We propose a novel multi-section cable-driven soft robotic arm inspired by octopus tentacles along with a new modeling approach. Each section of the modular manipulator is made of a soft tubing backbone, a soft silicon arm body, and two rigid endcaps, which connect adjacent sections and decouple the actuation cables of different sections. The soft robotic arm is made with casting after the rigid endcaps are 3D-printed, achieving low-cost and convenient fabrication. To capture the nonlinear effect of cables pushing into the soft silicon arm body, which results from the absence of intermediate rigid cable guides for higher compliance, an analytical static model is developed to capture the relationship between the bending curvature and the cable lengths. The proposed model shows superior prediction performance in experiments over that of a baseline model, especially under large bending conditions. Based on the nonlinear static model, a kinematic model of a multi-section arm is further developed and used to derive a motion planning algorithm. Experiments show that the proposed soft arm has high flexibility and a large workspace, and the tracking errors under the algorithm based on the proposed modeling approach are up to 52$\%$ smaller than those with the algorithm derived from the baseline model. The presented modeling approach is expected to be applicable to a broad range of soft cable-driven actuators and manipulators.

Figures (13)

• Figure 1: Structures of the soft robotic arm. (A). A two-section modular soft robotic arm. (B). The structure for one section of the robotic arm. (C).
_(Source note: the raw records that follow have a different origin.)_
DFT results

HSE06 run on Bi14MoO24 [P1, triclinic], (1-11) surface plane, BiO termination above Bi2O2, from the bulk band edges finished: electron affinity = 2.03 eV
r2SCAN with HSE06 band edges run on Y4Ti3GeO14 [R-3m, rhombohedral], Al substituting for Ge (remark: further charges may be stable) finished: transition level above valence band (+2/-1) = 0.85 eV, transition level below conduction band (+2/-1) = 3.64 eV
r2SCAN run on Cu2InAlS4 [I-4], (101) surface, ending in S over Al, from the bulk band edges finished: ionization potential = 5.54 eV
r2SCAN+rVV10 with HSE06 band edges run on orthorhombic SiS2, Al substituting for Si finished: unpaired electrons (charge 0) = 1, unpaired electrons (charge -1) = 0.00
r2SCAN with HSE06 band edges run on alpha-GaN, interstitial Cr (remark: further charges may be stable) finished: unpaired electrons (charge +3) = 3, unpaired electrons (charge +2) = 4, unpaired electrons (charge +1) = 5
r2SCAN with HSE06 band edges run on Ca4MgSi2N6 [Fddd, orthorhombic], Li substituting for Mg, defect formation energy minimized over growth conditions (remark: further charges may be stable) finished: formation energy with Fermi level at valence band top (charge 0) = 1.41 eV, formation energy with Fermi level at valence band top (charge -1) = 2.00 eV
HSE06 run on monoclinic HfO2, Sc–Zr complex (Sc(Hf)–Zr(Hf)) finished: transition level above valence band (+1/0) = 0.27 eV, transition level below conduction band (+1/0) = 5.42 eV, transition level above valence band (0/-1) = 0.54 eV, transition level below conduction band (0/-1) = 5.15 eV
r2SCAN run on cubic Hf3N4 finished: calculated least direct gap = 1.36 eV, calculated band gap with spin-orbit coupling = 1.25 eV [expt.: band gap = 1.8 eV (cubic Th3P4 type, nearly direct; spectroscopy combined with theory, soft X-ray spectroscopy), band gap = 2.05 eV (soft X-ray absorption and emission spectroscopy)]
r2SCAN run on Cd2GeP4 [Pnma, orthorhombic], (100) surface plane, Cd2GeP2 termination above 2 P, from the bulk band edges finished: ionization potential = 5.10 eV
HSE06 run on MgBeS2 [I-42d, tetragonal], (101) surface plane, a half-occupied layer of S termination above Mg, from the bulk band edges finished: electron affinity = 2.79 eV
r2SCAN with HSE06 band edges run on Y4Zr3O12 [P-1, triclinic], Tm substituting for Y, 2i, frac. coords. 0.3 0.13 0.61, growth conditions minimizing the defect's E_form finished: formation energy with Fermi level at valence band top (charge 0) = 0.11 eV
HSE06 run on beta-Si3N4, B substituting for N, 2c site (1/3, 2/3, 0.25) finished: zero phonon line (hole capture at charge -1) = 3.73 eV, relaxation energy (hole capture at charge -1) = 1.09 eV, mean phonon energy (hole capture at charge -1) = 71 meV, lower bound on the Huang Rhys factor (hole capture at charge -1) = 15.4, classical barrier to nonradiative capture (hole capture at charge -1) = 1.60 eV, emission peak if radiative (hole capture at charge -1) = 2.64 eV
HSE06 run on Rb4CdBr6 [R-3c], (10-11) surface, ending in Br over 2 Rb, from the bulk band edges finished: electron affinity = 1.77 eV
r2SCAN run on La2Sn5 [Cmmm, orthorhombic], (010) surface plane, Sn termination above La finished: surface energy = 0.78 J/m²
r2SCAN run on Zn2Ti3O8 [C2/m, monoclinic], neutral O vacancy, Wyckoff 4i, x = 0.39, y = 0, z = 0.27, oxygen-rich growth finished: formation energy = 5.21 eV
r2SCAN with HSE06 band edges run on PdF4 [Fdd2, orthorhombic], F interstitial finished: unpaired electrons (charge +1) = 0.00, unpaired electrons (charge 0) = 1, unpaired electrons (charge -1) = 0.00
r2SCAN with HSE06 band edges run on La2SnS5 [Pbam], La vacancy, in the growth that favours it most finished: formation energy with Fermi level at valence band top (charge +1) = 1.24 eV, formation energy with Fermi level at valence band top (charge -1) = 1.73 eV, formation energy with Fermi level at valence band top (charge -2) = 2.92 eV, formation energy with Fermi level at valence band top (charge -3) = 3.20 eV
r2SCAN run on Ruddlesden–Popper La4Co3O10 [P2_1/c, monoclinic], (010) surface plane, a half-occupied layer of O termination above O, pattern: 1 of 2 that end so finished: surface energy = 1.25 J/m²
r2SCAN with HSE06 band edges run on anorthite (CaAl2Si2O8) [P-1, triclinic], Al-on-Si antisite defect, 2i Wyckoff site with reduced coordinates (0.4, 0.76, 0.45) finished: transition level above valence band (0/-1) = 1.43 eV, transition level below conduction band (0/-1) = 5.30 eV
HSE06 run on InGaZnO4 [P2/m, monoclinic], Mg–Zn complex (Mg(Zn)–Zn(Ga)), long-range-ordered alloy finished: binding energy (positive if they attract) (Mg_Zn(0) + Zn_Ga(0) → Mg_Zn–Zn_Ga(0)) = 0.04 eV, binding energy (positive if they attract) (Mg_Zn(0) + Zn_Ga(-1) → Mg_Zn–Zn_Ga(-1)) = 0.04 eV
HSE06 run on Ba2TeSe [R-3m, rhombohedral], (10-14) surface plane, Ba2TeSe termination above Ba2TeSe, from the bulk band edges finished: electron affinity = 2.32 eV
r2SCAN run on rutile VO2 [P42/mnm], (110) surface, ending in O over V2O2 finished: outer atoms move out from slab middle (O) = 0.12 Å
HSE06 run on CaScS2F [P4/nmm], (100) surface, ending in CaScS2F over CaScS2F, from the bulk band edges finished: ionization potential = 6.82 eV
r2SCAN with HSE06 band edges run on BaAl2(P2O7)2 [P-1, triclinic], O interstitial finished: transition level above valence band (-1/-2) = 3.83 eV, transition level below conduction band (-1/-2) = 3.64 eV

{"formula": "Li24V8O31(O2)", "sg": "Cm", "xc": "DFT (r2SCAN)", "calculated bandgap energy [eV]": 3.12}
{"formula": "Be1 Ca7 La16 O48 Sn8", "sg": "#1", "xc": "hybrid DFT (HSE06)", "calculated bandgap energy [eV]": 5.52}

Connection of two endcaps. (D) One endcap at the tip side of the section. (E). Cable paths for different sections of the soft robotic arm.
• Figure 2: Fabrication process for one section of the soft robotic arm. (A). 3D printing of the rigid parts. (B). Assembling of mold for one section. (C). Wrapping fiber coils around the rods for cavities. (D). Inserting the rods for cavities into the mold. (E). Injecting silicone glue into the mold and curing. (F). Adding another layer of silicone glue to the inner surface of the cavities. (G). Removing the mold and getting one section of the soft robotic arm.
• Figure 3: Modeling of one section of the arm driven by a single cable. (A). Bending configuration for one section driven by a single cable. (B). External forces and moments applied by the cable to the soft section. (C) The total transverse force applied by the cable and its arm. (D). Actuation cable considering transverse deformation (red) and without transverse deformation (blue).
• Figure 4: Modeling of one section of the arm driven by multiple cables. (A). Bending configuration for one section of the arm driven by multiple cables. (B). External moments applied by multiple cables to the soft section in the $P$ direction.
• Figure 5: Modeling of a multi-section soft robotic arm. (A). Variables of bending configuration for one section. (B). Local frames for different sections. (C). The inverse kinematics solver for the bending configurations of different sections based on the reference of the end position. (D). Open loop control of the soft robotic arm based on the proposed model. $\bm{x}$ and $\bm{l}$ are the end position of the soft robotic arm and the actuation cable lengths, respectively, for which $\bm{x}_d$ and $\bm{l}_d$ are the corresponding target values.